Established in 1981, the Government College of Technology, for Girls (GCTG), Karimabad is the pioneer technical training institute of Karachi, imparting Diploma of Associate Engineers (DAE) in various disciplines to the female youth of Karachi. The first Technical College for girls in Sindh Province, the Institute’s Alumni are currently serving at various positions in renowned public and private organizations of the city.

When the Competency Based Training (CBT) courses were offered under a special training fund for Sindh and Baluchistan, which was set up by the TVET Sector Support Program, by European Union and the Germany and Norwegian governments, the GCTG Karimabad initially applied for four courses including IT Office Assistant, IT Computer Operator and Cook, as previously this college was awarding only 3-year DAE diploma. The fund supports training institutes to develop and provide tailor-made programs for enterprises with its core objective to facilitate the training of 18, 000 men and women and assist them in finding employment after graduation.

The girls from adjoining areas of Liaquatabad, Buffer Zone, Yousuf Plaza, Azizabad, Karimabad, Nazimabad, Martin Road, North Karachi, F B Area, Gulistan-e-Jauher, Gulberg etc, applied in hundreds. Of them 20 girls in each trade were selected.

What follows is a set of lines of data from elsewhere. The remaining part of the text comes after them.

Estimates, from a fitted model

Columns: ML-estimated elastic constant C12 [GPa]; ML-estimated modulus of elasticity [GPa]
TiZn$_{1.01}$Ga$_{1.99}$ = 74 179
BiNi$_{2}$Sb$_{3}$ = 64 110
Ta$_{0.9}$Mo$_{0.1}$ = 160 202
LiNi$_{0.04}$Pd$_{0.96}$ = 69 87
FeP$_{3}$ = 59 297
Sn$_{0.8}$C$_{0.2}$N$_{2}$ = 75 148
Nb$_{0.7}$Ta$_{0.3}$N$_{0.98}$ = 200 518
Ag$_{2.47}$Ga$_{0.53}$ = 80 79
Fe$_{2}$Se$_{3}$ (ferric selenide) = 19 46.9
OSb = 29 59
B$_{2}$CCeW$_{2}$ = 120 319
Mo$_{0.92}$Bi$_{0.08}$O$_{1.909}$ = 170 195
Br$_{4}$Cd$_{2}$Cl$_{3}$Na$_{3}$ = 18 25.4
GaP$_{0.5}$N$_{0.5}$ = 80 188
Ca$_{0.12}$Mn$_{2.43}$Ga$_{0.3525}$Fe$_{0.1175}$Al$_{1.98}$Si$_{3}$O$_{12}$ = 110 235
TbAlGe2 = 64 98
Crystal	Space group	Functional	Result
tetragonal GdLa23O32Cl8	No. 99	ML-DFT-r2SCAN	bulk modulus K 73 GPa
film of La3Se4 on BAs (110)	-	ML-DFT-r2SCAN	energy per unit interface area 0.90 J/m²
Approximate values from a learned model for materials that may not exist (not simulated directly):

ML-r2SCAN+rVV10 gives La<sub>5</sub>Ca<sub>2</sub>O<sub>3</sub>N<sub>4</sub> (No. 139) a formation energy per atom of -2.3 eV atom⁻¹.
ML-r2SCAN+rVV10 predicts that BiTi<sub>6</sub>Am<sub>3</sub>Fr<sub>2</sub>Cl<sub>8</sub> (No. 166) has a formation energy per atom of -1.5 eV atom⁻¹.
ML-r2SCAN predicts that CuPt<sub>2</sub>Ca<sub>3</sub> (No. 62) has a formation energy per atom of -0.7 eV atom⁻¹.
ML-BEEF-vdW predicts that Ba<sub>6</sub>MgHfLa<sub>6</sub>O<sub>18</sub> (No. 148) has a formation energy per atom of -3.2 eV atom⁻¹.
ML-r2SCAN0 predicts that In<sub>4</sub>Sc<sub>9</sub>Y<sub>3</sub>O<sub>24</sub> (No. 148) has a formation energy per atom of -3.4 eV atom⁻¹.
ML-r2SCAN predicts that Au<sub>2</sub>Ag<sub>6</sub>Al<sub>7</sub>Ca<sub>6</sub> (No. 194) has a formation energy per atom of -0.4 eV atom⁻¹.
ML-r2SCAN predicts that LaGaWO6 (P21/m) has a formation energy per atom of -2.7 eV atom⁻¹.
ML-r2SCAN+rVV10 gives Ge<sub>7</sub>S<sub>12</sub>F<sub>4</sub> (No. 81) a formation energy per atom of -0.9 eV atom⁻¹.
ML-r2SCAN+rVV10 gives Zn<sub>3</sub>LaSb<sub>3</sub> (No. 194) a formation energy per atom of -0.5 eV atom⁻¹.
ML-r2SCAN+rVV10 predicts that AgYO<sub>2</sub> (No. 8) has a formation energy per atom of -2.5 eV atom⁻¹.
ML-r2SCAN gives Pd<sub>7</sub>YTe<sub>2</sub> (No. 107) a formation energy per atom of -0.5 eV atom⁻¹.
ML-r2SCAN+rVV10 predicts that SrGdAgTe3 (Cmcm) has a formation energy per atom of -1.4 eV atom⁻¹.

{"compound": "Sr₂MnTeO₆", "space_group": "I4/m, #87", "system": "(101) slab, from the bulk band edges", "method": "ML-r²SCAN+U", "ionization potential [eV]": 3.32}
{"compound": "WN/AlAs(001) interface", "method": "ML-r2SCAN", "interface energy E_int [J m-2]": -1.37}
{"compound": "indium lead telluride InPbTe", "space_group": "P4/nmm, #129", "method": "ML-r²SCAN+rVV10", "heat of formation [eV per atom]": -0.27}
{"compound": "TaNb₃Te₃SeS₄", "space_group": "P6̄m2, #187", "method": "ML-HSE06", "estimated bandgap energy [eV]": 0.00}
{"compound": "EuTi₃B₂S₃", "space_group": "P2/m, #10", "system": "(101̄) slab", "method": "ML-PBEsol", "workfunction [eV]": 3.69}
{"compound": "Ag2Al2Te3Se", "space_group": "C2", "system": "Ni on Al's site", "method": "ML-r²SCAN+rVV10 with HSE06 band edges", "remark": "further charges may be stable", "trap level E_t − E_v (0/-) [eV]": 0.57}
{"compound": "Ti₃Ta gate on HfO₂", "method": "ML-r2SCAN", "remark": "a learned potential made the glass", "work of adhesion W_ad for rigid separation [J m-2]": 4.05}
{"compound": "a-Sr₁₁.₁Zr₁₀.₇Si₉.₆Ti₅.₆O₆₃", "method": "ML-r²SCAN+rVV10", "remark": "a learned potential made the glass", "density ρ [g/cm³]": 4.11}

Approximate values from a learned model for known or invented materials (not simulated directly):

crystal	method	remark	work of separation [J/m²]
Pd3S(001)/potassium bromide (100)	ML-r2SCAN+rVV10	this method failed a lab check	0.70
indium fluoride (01-12)/hexagonal cobalt(10-11)	ML-r2SCAN+rVV10	this method failed a lab check	1.33
aluminum antimonide (110)/sodium chloride (100)	ML-r2SCAN+rVV10	this method failed a lab check	0.17
NbRu(101)/CaMg2Sb2(0001)	ML-r2SCAN+rVV10	this method failed a lab check	1.93
I4/mmm Sr3Ti2O7(001) on Fm-3m NaF(100)	ML-r2SCAN+rVV10	this method failed a lab check	0.51
R-3m Sb2Te2Se(0001) on P-421m BaTe3(001)	ML-r2SCAN+rVV10	this method failed a lab check	0.21
xenon(100)/hexagonal gallium nitride (0001)A	ML-r2SCAN+rVV10	this method failed a lab check	0.22
silver(III) oxide (010)/yttrium pyrogermanate (001), lattice match 2	ML-r2SCAN+rVV10	this method failed a lab check	1.38
gadolinium oxide (110)/cesium tellurium chloride (111)	ML-r2SCAN+rVV10	this method failed a lab check	0.43
iron(100)/copper monotelluride (001)	ML-r2SCAN+rVV10	this method failed a lab check	1.39
Cm AlGa3N4(010) [wurtzite (11-20)] on P2/c MgWO4(010)	ML-r2SCAN+rVV10	this method failed a lab check	1.70
titanium digermanide (010)/titanium disilicide (010) [Cmcm]	ML-r2SCAN+rVV10	this method failed a lab check	2.70
I4/mmm In(110) on I-42m Zr3GeO8(001)	ML-r2SCAN+rVV10	this method failed a lab check	0.54
lanthanum nitride (100)/silver sulfate (001)	ML-r2SCAN+rVV10	this method failed a lab check	1.19
copper niobium sulfide (110)/cuprous oxide (110)	ML-r2SCAN+rVV10	this method failed a lab check	1.26
Ga2AsP(100) [zincblende (110)]/aluminum arsenate (01-12)	ML-r2SCAN+rVV10	this method failed a lab check	1.05
tantalum carbide (100)/germanium(111), lattice match 2	ML-r2SCAN+rVV10	this method failed a lab check	1.52
YPt2(111)/gadolinium niobate (110)	ML-r2SCAN+rVV10	this method failed a lab check	2.01
Pnma ScAlO3(001) on Fm-3m PbS(100)	ML-r2SCAN+rVV10	this method failed a lab check	0.66
Pt2Ge3(100)/zinc chromite (100)	ML-r2SCAN+rVV10	this method failed a lab check	1.92
Fm-3m CaS(100) on P3121 AlAsO4(01-12)	ML-r2SCAN+rVV10	this method failed a lab check	1.09
sodium azide (11-20)/rhombohedral barium titanate (11-20)	ML-r2SCAN+rVV10	this method failed a lab check	0.78
Pnma PtGe(011) on Pm-3m KMgH3(110)	ML-r2SCAN+rVV10	this method failed a lab check	1.16
YGa2(11-20)/Nb5N6(0001)	ML-r2SCAN+rVV10	this method failed a lab check	2.24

Sample: LuGe7Ru3Pt. Known ML-estimated Young's modulus E: 211 GPa.

Thanks — so KTlTe has an ML-estimated band-gap energy of 1.65 eV, right?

| formula | space group | functional | remark | result |
|---|---|---|---|---|
| Ti3SbP | Imma, orthorhombic | ML-r²SCAN | - | shear modulus 64 GPa |
| Fd-3m LaRu2(110) on Pnma SrZrO3(010) | - | ML-r2SCAN+rVV10 with HSE06 band edges | this method failed a lab check | electron barrier 1.32 eV |
| In4AuIr2 | R-3m, rhombohedral | ML-r²SCAN | - | bulk modulus 114 GPa |
| BeTlNaF4 | P21/m, monoclinic | ML-r2SCAN+rVV10 | - | formation energy -2.96 eV/atom |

# Surrogate-model predictions for known or invented materials

* ZrW [Amm2]: ML-PBEsol + spin-orbit coupling resistivity ρ at 300 K 36.6 micro-ohm cm
* ScZr3N3 [No. 221]: ML-PBEsol resistivity ρ at 300 K 29.8 micro-ohm cm
* Na2SrAg2As2 [R-3m]: ML-r2SCAN resistivity ρ at 300 K 49 micro-ohm cm
* Ga9Ag6Bi4Te3 [R-3m]: ML-PBEsol + spin-orbit coupling resistivity ρ at 300 K 51 micro-ohm cm
* YPd5Co [No. 123]: ML-r2SCAN resistivity ρ at 300 K 10.4 micro-ohm cm
* CaDy3Cu4Ni12B4 [No. 99]: ML-PBEsol resistivity ρ at 300 K 17.6 micro-ohm cm
* Mg4PtSn3 [No. 123]: ML-PBEsol resistivity ρ at 300 K 11.2 micro-ohm cm
* HoURe4 [P4/nmm]: ML-PBEsol + spin-orbit coupling resistivity ρ at 300 K 119 micro-ohm cm
* LuNi2Si2 [No. 139]: ML-r2SCAN resistivity ρ at 300 K 14.7 micro-ohm cm
* MoRhGe [No. 62]: ML-r2SCAN resistivity ρ at 300 K 105 micro-ohm cm
* VC [Pmmn]: ML-r2SCAN resistivity ρ at 300 K 39.4 micro-ohm cm
* Zr4MnPd [P4/mcc]: ML-r2SCAN resistivity ρ at 300 K 139 micro-ohm cm
* Sr2Au3 [Immm]: ML-r2SCAN resistivity ρ at 300 K 17.2 micro-ohm cm
* V3Mn2 [P4/mmm]: ML-PBEsol resistivity ρ at 300 K 14.9 micro-ohm cm
* La3Ga2Si2 [No. 71]: ML-r2SCAN resistivity ρ at 300 K 73 micro-ohm cm
* AgNaTaWO6 [No. 160]: ML-r2SCAN resistivity ρ at 300 K 25.7 micro-ohm cm
* HoNbB2Mo4Ir3 [No. 191]: ML-r2SCAN resistivity ρ at 300 K 75 micro-ohm cm
* Mn3Rh20B6 [No. 225]: ML-PBEsol resistivity ρ at 300 K 44.8 micro-ohm cm
* Zr2Zn [No. 139]: ML-r2SCAN resistivity ρ at 300 K 47 micro-ohm cm
* Ni2PdGe4 [No. 166]: ML-PBEsol + spin-orbit coupling resistivity ρ at 300 K 12.7 micro-ohm cm
* YB5Ir2Pd4 [No. 12]: ML-r2SCAN resistivity ρ at 300 K 44.4 micro-ohm cm
* HfTi5In6 [No. 51]: ML-PBEsol + spin-orbit coupling resistivity ρ at 300 K 53 micro-ohm cm
* YVPd6 [No. 123]: ML-r2SCAN resistivity ρ at 300 K 21.3 micro-ohm cm
* Fe5Al6 [No. 71]: ML-r2SCAN resistivity ρ at 300 K 61 micro-ohm cm
* YTaRu4Ge2 [No. 123]: ML-r2SCAN resistivity ρ at 300 K 28.4 micro-ohm cm
* HoAu [No. 63]: ML-r2SCAN resistivity ρ at 300 K 30.7 micro-ohm cm
* Zr9Al2Si5 [No. 123]: ML-r2SCAN resistivity ρ at 300 K 63 micro-ohm cm
* Ba2Ta5Co3Ni3Mo5 [Pbcm]: ML-r2SCAN resistivity ρ at 300 K 84 micro-ohm cm
* YLu2Sn2C2 [No. 1]: ML-r2SCAN resistivity ρ at 300 K 25.3 micro-ohm cm
* Ca9Mg6Al20Cr20 [No. 140]: ML-r2SCAN resistivity ρ at 300 K 111 micro-ohm cm
* PaPtIn [P-62m]: ML-PBEsol + spin-orbit coupling resistivity ρ at 300 K 100 micro-ohm cm
* CaTaN2 [R-3m]: ML-PBEsol resistivity ρ at 300 K 42.2 micro-ohm cm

Approximate values from a learned model for known or invented materials (not simulated directly)

When Mn6Sn5Bi (P-6) is calculated with ML-r2SCAN meta-GGA, the bulk resistivity at room temperature is 32.9 μΩ-cm.
When Ca2ZrRh3 (Cmmm, no. 65) is calculated with ML-r2SCAN meta-GGA, the bulk resistivity at room temperature is 6.3 μΩ-cm.
We ran ML-r2SCAN meta-GGA on Sr2Al3Zn (Pmmm) and found that its bulk resistivity at room temperature is 31.6 μΩ-cm.
When TiPb2 (Fddd, no. 70) is calculated with ML-GGA-PBEsol, the bulk resistivity at room temperature is 65 μΩ-cm.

compound & functional & Gibbs energy of GB segregation [eV] \\
\hline
aluminum containing dissolved fluorine at 400 kelvin & ML-DFT (r2SCAN) & -0.79 \\
cobalt containing dissolved chlorine at 600 kelvin & ML-DFT (r2SCAN) & -1.24 \\
Al in W at 450 K & ML-DFT (r2SCAN) & -0.58 \\
copper containing dissolved nitrogen at 850 kelvin & ML-DFT (r2SCAN) & -0.57 \\
palladium containing dissolved cobalt at 400 kelvin & ML-DFT (r2SCAN) & -0.17 \\
silver containing dissolved sodium at 400 kelvin & ML-DFT (r2SCAN) & -0.30 \\
Ba in W at 500 K & ML-DFT (r2SCAN) & -3.08 \\
ruthenium containing dissolved potassium at 600 kelvin & ML-DFT (r2SCAN) & -1.73 \\
aluminum containing dissolved hafnium at 550 kelvin & ML-DFT (r2SCAN) & -0.33 \\
Sn in Mo at 550 K & ML-DFT (r2SCAN) & -0.93 \\
cobalt containing dissolved manganese at 900 kelvin & ML-DFT (r2SCAN) & -0.25 \\
gold containing dissolved mercury at 450 kelvin & ML-DFT (r2SCAN) & -0.27 \\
Estimates, from a fitted model

For each compound: ML-estimated a-axis lattice constant [Å]; ML-estimated formation enthalpy [eV atom⁻¹]; ML-estimated modulus of rigidity [GPa]; ML-estimated bulk modulus [GPa]
tetragonal Gd0.39Y0.61AsO4 (I41/amd, no. 141): 7.20 -2.7 54 132
rhombohedral Mo9Cr4Cu6O36 (R3c, no. 161): 6.69 -1.8 33.4 82
rhombohedral Fe2.71Co0.29TeO6 (R-3, no. 148): 8.55 -1.5 45.5 107
Cs4Sn2Pt7 (R-3m): 6.51 -0.36 16.6 45.5
hexagonal Zr2GaS (P63/mmc, no. 194): 3.558 -1.2 64 124
tetragonal LaDyV2O8 (I41/amd, no. 141): 7.34 -3.2 43.3 115
trigonal B9Mo3S22 (P-3, no. 147): 7.87 -0.52 11.1 15.0
rhombohedral Sr3LiReO6 (R-3c, no. 167): 8.87 -2.6 51 102
tetragonal CaCo6SiO12 (I41/acd, no. 142): 9.37 -1.8 82 197
CsMgN (Fm-3m): 4.471 -0.41 19.3 33.4
Ce6Sc23 (Fm-3m): 6.86 -0.10 23.9 46.7
cubic Ca1.76La2.24Bi3 (I-43d, no. 220): 9.21 -1.1 26.4 50
trigonal CsVTe2O8 (P-3m1, no. 164): 7.29 -1.7 30.6 48.9
tetragonal YVGe (P4/nmm, no. 129): 3.963 -0.69 55 96
hexagonal HoCr6Si6 (P6/mmm, no. 191): 5.705 -0.39 119 153
cubic Sm4Ru0.25Pd0.75Mg (F-43m, no. 216): 14.34 -0.34 18.7 48.7
hexagonal TmCuNi4 (P6/mmm, no. 191): 4.987 -0.34 69 154
tetragonal DyPt2Al2 (P4/nmm, no. 129): 4.147 -1.1 35.2 142
hexagonal Mg2SiPd (P63/mmc, no. 194): 4.548 -0.54 53 84
Ni2Pd3C (P4332): 5.911 -0.04 58 198
cubic Cs4GeO4 (P-43n, no. 218): 11.18 -1.9 9.5 30.2
cubic EuNi2 (Fd-3m, no. 227): 7.12 -0.29 38.2 101
hexagonal KBe2CuB2O6F (P63/m, no. 176): 7.74 -2.6 38.2 66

PdFe₂S₄ [P-4m2], neutral iron-site vacancy (VFe), Fe-rich; ML-r²SCAN+rVV10; E_form: 2.34 eV
GdNaSiS₄ [Pmn2₁], neutral sulfur-site vacancy (VS), S-rich; ML-r²SCAN+rVV10; E_form: 2.85 eV
Ga₃Au₅Sr [Cmcm], neutral gallium-site vacancy (VGa), Ga-rich; ML-r2SCAN; E_form: 0.88 eV
Sr₃As₂O₈ [R-3m], neutral oxygen-site vacancy (VO), O-rich; ML-r2SCAN; E_form: 2.85 eV
Ag₃Ni₈MnN₃ [Pmmm], neutral nitrogen-site vacancy (VN), N-rich; ML-r2SCAN; E_form: 0.65 eV
Ti₄Fe₃CaO₁₂ [Im-3], neutral titanium-site vacancy (VTi), Ti-rich; ML-r²SCAN+U; E_form: 8.05 eV
WFe₅Sr₉O₂₁ [Cm], neutral strontium-site vacancy (VSr), Sr-rich; ML-r²SCAN+U; E_form: 7.14 eV
ScY₇O₁₂ [C2/c], neutral yttrium-site vacancy (VY), Y-rich; ML-r2SCAN; E_form: 14.02 eV
SnCaAg₂TeS₃ [Cm], neutral silver-site vacancy (VAg), Ag-rich; ML-r²SCAN+rVV10; E_form: 0.52 eV
RhGaNa₂O₄ [C2/m], neutral oxygen-site vacancy (VO), O-rich; ML-r2SCAN; E_form: 3.96 eV
LaNH₂I₂ [Cmcm], neutral lanthanum-site vacancy (VLa), La-rich; ML-r2SCAN; E_form: 9.33 eV
Hf₃Ni₂Li₂N₆ [R-3m], neutral nitrogen-site vacancy (VN), N-rich; ML-r2SCAN; E_form: 1.71 eV
Au₄Cu₉Sr [P-31m], neutral strontium-site vacancy (VSr), Sr-rich; ML-r2SCAN; E_form: 3.38 eV
Co₂Y₂SrSi₃O₁₂ [I4₁/acd], neutral oxygen-site vacancy (VO), O-rich; ML-r²SCAN+U; E_form: 6.20 eV
PdPt₂Zr [P4/nmm], neutral platinum-site vacancy (VPt), Pt-rich; ML-r2SCAN; E_form: 1.96 eV
Be₉C₃Sb₂ [Pnnm], neutral antimony-site vacancy (VSb), Sb-rich; ML-r2SCAN; E_form: 2.62 eV
BaAgTeF [P4/nmm], neutral Te vacancy, Te-rich; ML-r2SCAN; E_form: 2.29 eV
VMgSiO₅ [Cc], neutral oxygen-site vacancy (v_O), O-rich; ML-r²SCAN+U; E_form: 3.60 eV
GaNb₃N [Cmcm], neutral nitrogen-site vacancy (VN), N-rich; ML-r2SCAN; E_form: 3.04 eV
Ag₄Ti₄La₃ [Immm], neutral lanthanum-site vacancy (VLa), La-rich; ML-r2SCAN; E_form: 2.49 eV
Rh4B3 [C2/c], neutral Rh vacancy, Rh-rich; ML-r2SCAN; E_form: 1.89 eV
MgGeN₂ [P-4m2], neutral magnesium-site vacancy (VMg), Mg-rich; ML-r2SCAN; E_form: 6.84 eV
BiLuB₂O₆ [R-3], neutral oxygen-site vacancy (VO), O-rich; ML-r2SCAN; E_form: 5.93 eV
PdS₅ [Cmcm], neutral sulfur-site vacancy (VS), S-rich; ML-r²SCAN+rVV10; E_form: 0.58 eV
MnMoTeO6 [P-31c], neutral Te vacancy, Te-rich; ML-r2SCAN; E_form: 3.41 eV
CdO [I41/acd], neutral Cd vacancy, Cd-rich; ML-r2SCAN; E_form: 4.87 eV
Zr₂MoN [Cmmm], neutral nitrogen-site vacancy (VN), N-rich; ML-r2SCAN; E_form: 4.02 eV
Ti₂₄N₃₁ [C2/m], neutral nitrogen-site vacancy (VN), N-rich; ML-r2SCAN; E_form: 0.08 eV
Al₂Ba₆TeO₁₂ [P-6], neutral oxygen-site vacancy (VO), O-rich; ML-r2SCAN; E_form: 2.92 eV
Zn₃S₂O₉ [P2₁/m], neutral zinc-site vacancy (VZn), Zn-rich; ML-r2SCAN; E_form: 6.62 eV
W₂MnCdO₈ [P-1], neutral oxygen-site vacancy (VO), O-rich; ML-r²SCAN+U; E_form: 4.89 eV
Hf₃Fe₄B₂ [P4/mmm], neutral boron-site vacancy (VB), B-rich; ML-r2SCAN; E_form: 1.99 eV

A fitted model's guesses for possibly hypothetical materials (not first-principles results).

With ML-r²SCAN, we obtain for Ge1 In2 Mg2 O7 (P-42_1m, No. 113) (absolute temperature 300 K) a % of heat-carrying phonon scattering from 4ph processes of 8.
Calculations on Cr1 Mo1 O6 V2 (R3, No. 146) (absolute temperature 300 K) with ML-r2SCAN+U yield a % of heat-carrying phonon scattering from 4ph processes of 2.2.
With ML-r2SCAN+rVV10, we obtain for As1 Ca1 Li1 (Pnma, No. 62) (absolute temperature 300 K) a % of heat-carrying phonon scattering from 4ph processes of 9.
Calculations on Sr3GaSb3 (Cmce) (at 300 K) with ML-r2SCAN+rVV10 yield a % of heat-carrying phonon scattering from 4ph processes of 6.
With ML-r²SCAN, we obtain for SrPdV2O7 (Imma) (at 300 K) a % of heat-carrying phonon scattering from 4ph processes of 12.
With ML-r2SCAN+rVV10, we obtain for AgCuCdSiS4 (I-4) (at 300 K) a % of heat-carrying phonon scattering from 4ph processes of 25.
With ML-r²SCAN, we obtain for F5 Mg1 Tl1 (P-1, No. 2) (absolute temperature 300 K) a % of heat-carrying phonon scattering from 4ph processes of 18.
With ML-r2SCAN+rVV10, we obtain for TlFeS2 (R-3m) (at 300 K) a % of heat-carrying phonon scattering from 4ph processes of 25.
Calculations on Li1 P1 Rb2 S4 (P-1, No. 2) (absolute temperature 300 K) with ML-r2SCAN+rVV10 yield a % of heat-carrying phonon scattering from 4ph processes of 19.
With ML-r²SCAN, we obtain for Ca3(AsO4)2 (calcium arsenate) (C2/m, No. 12) (absolute temperature 300 K) a % of heat-carrying phonon scattering from 4ph processes of 20.
With ML-r²SCAN, we obtain for F9 In1 Rh1 Sc1 (Pbam, No. 55) (absolute temperature 300 K) a % of heat-carrying phonon scattering from 4ph processes of 18.
With ML-r²SCAN, we obtain for Na1 O6 P1 S1 (R-3, No. 148) (absolute temperature 300 K) a % of heat-carrying phonon scattering from 4ph processes of 24.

# A fitted model's guesses for materials that may not exist (not simulated directly)

We ran ML-r2SCAN and r2SCAN+rVV10 on In3PaSn2Te6 (C2/m) and found that its high-frequency dielectric constant is 16.4.

We ran ML-HSE06 on tetragonal YAuF6 (I4/m) and found that its high-frequency dielectric constant is 2.45.

We ran ML-HSEsol on tetragonal MgPdSe2 (P42/mmc) and found that its high-frequency dielectric constant is 6.94.

When orthorhombic Ca2Al2O5 (Fmmm) is calculated with ML-r2SCAN, the electronic dielectric permittivity ε_el (r2SCAN meta-GGA) is 3.21.

When Ni3TeO6 (Imm2) is calculated with ML-r2SCAN+U and HSE06, the high-frequency dielectric constant is 4.11.

We ran ML-HSE06 on tetragonal CuMg2AlSe4 (I-42m) and found that its high-frequency dielectric constant is 5.08.

When rhombohedral Sc4Te3S3 (R3m) is calculated with ML-r2SCAN, the electronic dielectric permittivity ε_el (r2SCAN meta-GGA) is 9.7.

We ran ML-HSE06 on monoclinic SrFeVO5 (C2/c) and found that its high-frequency dielectric constant is 4.29.

We ran ML-r2SCAN on orthorhombic Mg5Al6O14 (Pmma) and found that its electronic dielectric permittivity ε_el (r2SCAN meta-GGA) is 2.93.

We ran ML-HSE06 on Cs3NaMo2O8 (P-3m1) and found that its high-frequency dielectric constant is 2.70.

When triclinic As2Au2S7O (P-1) is calculated with ML-HSEsol, the high-frequency dielectric constant is 5.26.

When tetragonal Rb2Ta2Sb2O11 (I-4c2) is calculated with ML-r2SCAN, the high-frequency dielectric constant is 3.73.

We ran ML-r2SCAN on orthorhombic Zr3TiGe12O32 (P2221) and found that its electronic dielectric permittivity ε_el (r2SCAN meta-GGA) is 3.45.

We ran ML-r2SCANh on PbNb2O6 (R-3m) and found that its high-frequency dielectric constant is 5.40.

When tetragonal LiIO4 (I41/a) is calculated with ML-r2SCANh, the high-frequency dielectric constant is 2.93.

We ran ML-r2SCAN on hexagonal PbBi2S4 (P-6) and found that its high-frequency dielectric constant is 12.3.

When monoclinic Sb4S5 (P21/m) is calculated with ML-r2SCAN, the electronic dielectric permittivity ε_el (r2SCAN meta-GGA) is 10.1.

We ran ML-HSE06 on NAlB14 (Imma) and found that its high-frequency dielectric constant is 8.1.

We ran ML-r2SCAN on triclinic Rb8Li2BeSn5Te18 (P-1) and found that its electronic dielectric permittivity ε_el (r2SCAN meta-GGA) is 6.16.

We ran ML-r2SCAN on monoclinic Li3TlIn2O6 (C2/m) and found that its high-frequency dielectric constant is 4.23.

We ran ML-r2SCAN on FeAsTe (P21/c) and found that its high-frequency dielectric constant is 22.0.

When triclinic RbSb2Se4 (P-1) is calculated with ML-r2SCAN, the electronic dielectric permittivity ε_el (r2SCAN meta-GGA) is 8.8.

When Zn2Ge2AsP3 (C2) is calculated with ML-r2SCAN, the electronic dielectric permittivity ε_el (r2SCAN meta-GGA) is 11.1.

We ran ML-r2SCAN on CdFe12O19 (P63mc) and found that its electronic dielectric permittivity ε_el (r2SCAN meta-GGA) is 6.23.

Rehana Aijaz, Principal of the Government Technical College Karimabad and Project Coordinator of the TVET Sector Support program at GCTG, had every reason to celebrate the success of her trainees who were now completing their on-the-job-training (OJT) at various prominent partnering enterprises.

“It was a challenge for us to opt for these short courses, as the institutes never did it earlier. But there were many students who after doing graduation in general education were jobless. As soon as they took up these skill development courses, many were offered jobs in various offices, a result too unexpected for us,” says Rehana.

She said that the trainees of these courses hailed from low income houses and couldn’t afford expensive training. “A simple cooking/chef course at any commercial culinary institute will cost them around Rs 100,000-Rs 200,000, while under TVET SSP it is free of cost.”

“We arranged guest lectures, industry visits, and entrepreneurial sessions on self-employment for the girls. Doing internship at prominent enterprises, the girls have been exposed to real office environment. And they got to know about multiple options available to them. Many of them have already been offered jobs,” informed Sheher Bano, the Industrial Coordinator of GCTG Karimabad.

“OJT has changed our earlier concept of office environment. After doing OJT for three weeks here at The News International, one of the biggest media houses of Pakistan, I would like to work in some office now, instead of only doing teaching which was considered as the only profession for girls by my family.,” says Lubna Nazeer, a trainee of National Vocational Qualification (NVQ) IT Office Assistant Level-II Course.

Aqsa Shaida, an intermediate student and a resident of North Nazimabad, is doing OJT at a five-star Mehran Hotel situated at Shahrah-e-Faisal. “So far, we have worked in Pakistani kitchen, Bakery and Ala Carte and will further work in Chinese and Continental kitchen. In case I don’t get permission to work in a hotel from my father, we all friends, who are doing OJT here, have a plan to start small business of providing food from home to various offices, as we were given entrepreneurship sessions during our course work. The competency-based model of these courses of learning by doing has given us excellence in our work,” she implied.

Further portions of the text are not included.